Video killed the radio star. Just ask Ray Davies, who's certain he'd never stand a chance if he were starting out with the Kinks in today's image-driven music marketplace.

"Nowadays the Kinks wouldn’t even get on TV," Davies insisted in conversation with the Telegraph. "I shouldn’t by any stretch of the imagination be the lead singer. I’ve seen myself on television and I’m not as pretty as I should be. I had a bit of a hang-up because everybody wanted to change the way I looked. I’m just the way I am."

Davies was discussing his new musical 'Sunny Afternoon,' which uses Kinks songs to tell the story of the band from its first huge hit, 'You Really Got Me,' through the late '60s. Calling it "a song cycle about two lads who didn’t really fit together," he alluded to the years of conflict between himself and his brother/bandmate Dave, saying, "I never really had a relationship with my brother in a normal way. But what’s wonderful is the telepathy we have. Or did have."
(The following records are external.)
Crystal, Case, Functional, Remark, Result
non-crystalline In–Ga–Zn oxide with [In]:[Ga]:[Zn] = 4:2:3, "O atom (bonded to 1 Ga and 2 Zn at 1.83 to 1.99 Å), defect-free, melt-quenched sample 2", LAK on r²SCAN geometries, such values missed their lab check; a learned potential made the glass, quadrupole coupling C_Q of ¹⁷O 4.36 MHz
InGaZnO4 quenched into the amorphous state at 270 K ps⁻¹, "O atom (bonded to 1 In, 2 Ga and 1 Zn at 1.82 to 2.21 Å), defect-free, melt-quenched sample 7", r²SCAN with semicore states, such values missed their lab check; a learned potential made the glass, quadrupole coupling C_Q of ¹⁷O 3.52 MHz
non-crystalline In–Ga–Zn oxide with [In]:[Ga]:[Zn] = 3:1:1, "O atom (bonded to 4 In and 1 Zn; 3.00 Å from the defect) at an O vacancy (charge 0; the missing O was bonded to 2 In and 2 Zn; nearest metals In at 1.7 Å, Zn at 2.1 Å, In at 2.2 Å, Zn at 2.6 Å and Ga at 3.2 Å)", r²SCAN, "such values missed their lab check; a learned potential made the glass; the sign means little, as η is near 1", quadrupole coupling C_Q of ¹⁷O 2.13 MHz; field-gradient asymmetry η 0.97
amorphous In-Ga oxide (In:Ga = 1:2), "O atom (bonded to 2 In and 1 Ga; 3.91 Å from the defect) at interstitial H (charge -1; as a hydroxyl; nearest metals Ga at 2.5 Å, In at 2.6 Å, Ga at 2.7 Å, In at 2.7 Å and In at 3.5 Å)", LAK on r²SCAN geometries, "such values missed their lab check; a learned potential made the glass; metals trap two of the electrons, and in HSE06 such forms are almost never as stable as charge +1; includes a lasting rearrangement of the glass", quadrupole coupling C_Q of ¹⁷O 6.45 MHz
non-crystalline In–Ga–Zn oxide with [In]:[Ga]:[Zn] = 2:1:1, "O atom (bonded to 1 In, 1 Ga and 2 Zn; to 1 In, 1 Ga and 1 Zn without the defect; 3.30 Å from the defect) at interstitial H (charge +1; as a hydroxyl; nearest metals Zn at 2.5 Å, Ga at 2.5 Å, In at 2.6 Å, Ga at 2.7 Å and In at 2.8 Å)", LAK on r²SCAN geometries, such values missed their lab check; a learned potential made the glass, quadrupole coupling C_Q of ¹⁷O 3.89 MHz
amorphous In-Zn oxide (In:Zn = 5:1), "O atom (bonded to 3 In and 1 Zn; 2.57 Å from the defect) at an O vacancy (charge +2; the missing O was bonded to 4 In and 1 Zn; nearest metals Zn at 2.2 Å, In at 2.5 Å, In at 2.6 Å, In at 2.7 Å and In at 2.8 Å)", LAK on r²SCAN geometries, "such values missed their lab check; a learned potential made the glass; the sign means little, as η is near 1", quadrupole coupling C_Q of ¹⁷O 1.61 MHz
non-crystalline In–Ga–Zn oxide with [In]:[Ga]:[Zn] = 2:3:1, "O atom (bonded to 3 In; 3.62 Å from the defect) at interstitial H (charge -1; as H on metal; nearest metals In at 1.8 Å, Ga at 1.8 Å, Zn at 2.8 Å, Ga at 3.0 Å and In at 3.1 Å)", r²SCAN, such values missed their lab check; a learned potential made the glass; usually not the lowest form at this charge, quadrupole coupling C_Q of ¹⁷O 5.53 MHz; field-gradient asymmetry η 0.09
non-crystalline In–Ga–Zn oxide with [In]:[Ga]:[Zn] = 3:1:2, "O atom (bonded to 2 In and 1 Ga; 3.94 Å from the defect) at an O vacancy (charge +2; the missing O was bonded to 3 In and 1 Zn; nearest metals Zn at 1.9 Å, In at 1.9 Å, In at 2.6 Å, In at 2.9 Å and In at 3.0 Å)", r²SCAN, such values missed their lab check; a learned potential made the glass, quadrupole coupling C_Q of ¹⁷O 5.66 MHz; field-gradient asymmetry η 0.11
amorphous Ga2O3, "O atom (bonded to 3 Ga; 3.72 Å from the defect) at interstitial H (charge -1; as a hydroxyl; nearest metals Ga at 2.6 Å, Ga at 2.6 Å, Ga at 2.8 Å, Ga at 2.9 Å and Ga at 3.1 Å)", LAK on r²SCAN geometries, "such values missed their lab check; a learned potential made the glass; metals trap two of the electrons, and in HSE06 such forms are almost never as stable as charge +1; includes a lasting rearrangement of the glass", quadrupole coupling C_Q of ¹⁷O 5.87 MHz
a-InZnO (In:Zn = 1:5), "O atom (of a hydroxyl; neighbours Zn at 2.00 Å (which has 3 O), Zn at 2.03 Å (4 O), Zn at 2.08 Å (5 O); H at 1.008 Å; 1.01 Å from the defect) at interstitial H (charge -1; as a hydroxyl; nearest metals Zn at 2.3 Å, Zn at 2.3 Å, Zn at 2.6 Å, Zn at 2.7 Å and Zn at 2.9 Å)", HSE06 on r²SCAN geometries, "such values missed their lab check; a learned potential made the glass; it may ionize in a larger cell; metals trap two of the electrons, and in HSE06 such forms are almost never as stable as charge +1", quadrupole coupling C_Q of ¹⁷O -4.49 MHz; field-gradient asymmetry η 0.48
non-crystalline In–Ga–Zn oxide with [In]:[Ga]:[Zn] = 1:3:6, "O atom (bonded to 2 Ga and 2 Zn; 2.76 Å from the defect) at an O vacancy holding two H (charge +2; as one H on metal and a hydroxyl; the missing O was bonded to 1 Ga and 3 Zn; nearest metals Ga at 1.7 Å, Zn at 2.0 Å, Zn at 2.1 Å, Zn at 2.4 Å and Ga at 3.3 Å)", r²SCAN, "such values missed their lab check; a learned potential made the glass; includes a lasting rearrangement of the glass; the sign means little, as η is near 1", quadrupole coupling C_Q of ¹⁷O 3.06 MHz; field-gradient asymmetry η 0.93
non-crystalline In–Ga–Zn oxide with [In]:[Ga]:[Zn] = 1:1:4, "O atom (bonded to 4 Zn; 3.42 Å from the defect) at interstitial H (charge +1; as a hydroxyl; nearest metals Zn at 2.5 Å, Zn at 2.5 Å, Zn at 2.6 Å, Zn at 2.7 Å and Ga at 3.2 Å)", r²SCAN, such values missed their lab check; a learned potential made the glass, quadrupole coupling C_Q of ¹⁷O 2.46 MHz; field-gradient asymmetry η 0.88
a-InGaO (In:Ga = 3:1), "O atom (bonded to 4 In at 2.15 to 2.36 Å), defect-free, melt-quenched sample 3", LAK on r²SCAN geometries, such values missed their lab check; a learned potential made the glass, quadrupole coupling C_Q of ¹⁷O 2.71 MHz
non-crystalline In–Ga–Zn oxide with [In]:[Ga]:[Zn] = 3:2:1, "O atom (bonded to 1 In, 2 Ga and 1 Zn at 1.99 to 2.19 Å), defect-free, melt-quenched sample 2", r²SCAN with semicore states, such values missed their lab check; a learned potential made the glass, quadrupole coupling C_Q of ¹⁷O 3.46 MHz
a-InZnO (In:Zn = 1:2), "O atom (bonded to 1 In and 3 Zn at 1.93 to 2.14 Å), defect-free, melt-quenched sample 1", r²SCAN with semicore states, such values missed their lab check; a learned potential made the glass, quadrupole coupling C_Q of ¹⁷O -4.25 MHz
amorphous Ga-Zn oxide (Ga:Zn = 1:1), "O atom (bonded to 2 Ga and 1 Zn; 3.96 Å from the defect) at an O vacancy (charge 0; the missing O was bonded to 3 Ga; nearest metals Ga at 1.5 Å, Ga at 1.7 Å, Ga at 2.7 Å, Zn at 3.1 Å and Zn at 3.2 Å)", LAK on r²SCAN geometries, such values missed their lab check; a learned potential made the glass, quadrupole coupling C_Q of ¹⁷O 4.66 MHz
a-InZnO (In:Zn = 2:1), "O atom (bonded to 3 In and 1 Zn; 3.63 Å from the defect) at interstitial H (charge +1; as a hydroxyl; nearest metals Zn at 2.3 Å, In at 2.6 Å, In at 2.7 Å, In at 2.8 Å and In at 2.8 Å)", r²SCAN, such values missed their lab check; a learned potential made the glass, quadrupole coupling C_Q of ¹⁷O 3.82 MHz; field-gradient asymmetry η 0.55
non-crystalline In–Ga–Zn oxide with [In]:[Ga]:[Zn] = 1:1:2, "O atom (bonded to 2 Ga and 1 Zn; 3.19 Å from the defect) at an O vacancy (charge 0; the missing O was bonded to 1 In, 1 Ga and 2 Zn; nearest metals Zn at 1.6 Å, Zn at 1.7 Å, In at 2.1 Å, Ga at 2.9 Å and Ga at 3.7 Å)", r²SCAN, such values missed their lab check; a learned potential made the glass; includes a lasting rearrangement of the glass, quadrupole coupling C_Q of ¹⁷O 5.85 MHz; field-gradient asymmetry η 0.68
non-crystalline In–Ga–Zn oxide with [In]:[Ga]:[Zn] = 2:2:1, "O atom (bonded to 1 In and 2 Ga at 1.84 to 2.14 Å), defect-free, melt-quenched sample 8", r²SCAN with semicore states, such values missed their lab check; a learned potential made the glass, quadrupole coupling C_Q of ¹⁷O 6.39 MHz
a-GaZnO (Ga:Zn = 1:5), "O atom (bonded to 1 Ga and 2 Zn at 1.84 to 1.96 Å), defect-free, melt-quenched sample 1", LAK on r²SCAN geometries, "such values missed their lab check; a learned potential made the glass; the sign means little, as η is near 1", quadrupole coupling C_Q of ¹⁷O -3.78 MHz
amorphous In-Ga-Zn oxide (In:Ga:Zn = 10:1:1), "O atom (bonded to 4 In; to 3 In without the defect; 2.90 Å from the defect) at interstitial H (charge +1; as a hydroxyl; nearest metals In at 2.5 Å, In at 2.6 Å, In at 2.8 Å, In at 2.9 Å and In at 2.9 Å)", LAK on r²SCAN geometries, such values missed their lab check; a learned potential made the glass; the structure isn't a minimum in HSE06; includes a lasting rearrangement of the glass, quadrupole coupling C_Q of ¹⁷O -3.02 MHz
a-InZnO (In:Zn = 1:3), "O atom (bonded to 1 In and 3 Zn; 3.36 Å from the defect) at an O vacancy (charge +2; the missing O was bonded to 4 Zn; nearest metals Zn at 2.4 Å, Zn at 2.5 Å, Zn at 2.6 Å, Zn at 2.6 Å and Zn at 3.3 Å)", LAK on r²SCAN geometries, such values missed their lab check; a learned potential made the glass; includes a lasting rearrangement of the glass, quadrupole coupling C_Q of ¹⁷O 1.52 MHz
a-GaZnO (Ga:Zn = 1:2), "O atom (bonded to 2 Ga and 2 Zn at 1.87 to 2.01 Å), defect-free, melt-quenched sample 2", HSE06 on r²SCAN geometries, such values missed their lab check; a learned potential made the glass, quadrupole coupling C_Q of ¹⁷O 2.48 MHz
non-crystalline In–Ga–Zn oxide with [In]:[Ga]:[Zn] = 1:4:1, "O atom (bonded to 1 In and 2 Ga; 3.59 Å from the defect) at an O vacancy (charge +2; the missing O was bonded to 3 Ga; nearest metals Ga at 1.8 Å, Ga at 2.1 Å, Ga at 2.3 Å, In at 2.8 Å and Ga at 3.3 Å)", LAK on r²SCAN geometries, such values missed their lab check; a learned potential made the glass; includes a lasting rearrangement of the glass, quadrupole coupling C_Q of ¹⁷O 5.06 MHz
amorphous In-Ga-Zn oxide (In:Ga:Zn = 5:1:3), "O atom (bonded to 3 In at 2.03 to 2.17 Å), defect-free, quenched sample 4", HSE06 on r²SCAN geometries, such values missed their lab check; a learned potential made the glass, quadrupole coupling C_Q of ¹⁷O 4.95 MHz
amorphous In-Ga oxide (In:Ga = 1:1), "O atom (bonded to 1 In and 2 Ga; to 2 In and 2 Ga without the defect; 2.55 Å from the defect) at an O vacancy holding one H (charge -1; as H on metal; the missing O was bonded to 1 In and 2 Ga; nearest metals In at 1.5 Å, Ga at 1.7 Å, Ga at 2.7 Å, Ga at 3.5 Å and In at 3.7 Å)", r²SCAN, "such values missed their lab check; a learned potential made the glass; metals trap two of the electrons, and in HSE06 such forms are almost never as stable as charge +1; the sign means little, as η is near 1", quadrupole coupling C_Q of ¹⁷O -4.13 MHz; field-gradient asymmetry η 0.98
amorphous In2O3, "O atom (bonded to 4 In; 2.89 Å from the defect) at an O vacancy (charge 0; the missing O was bonded to 4 In; nearest metals In at 1.6 Å, In at 1.8 Å, In at 2.4 Å, In at 2.5 Å and In at 3.7 Å)", LAK on r²SCAN geometries, such values missed their lab check; a learned potential made the glass, quadrupole coupling C_Q of ¹⁷O 2.96 MHz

It's a lovely story, and one which Davies concedes required its share of poetic license -- including the finale, which finds the warring Kinks setting aside their differences to work on the band's future classic, 'Waterloo Sunset.' "The reality was the band didn’t hear the song. I never told them the lyrics because musicians sometimes laugh or snigger," he admitted. "‘Terry meets Julie at Waterloo Underground.’ And maybe someone in the band says, ‘Is he going to give her one, then?’ We did it at the end of sessions. I didn’t even have a title for it. But people don’t want the reality."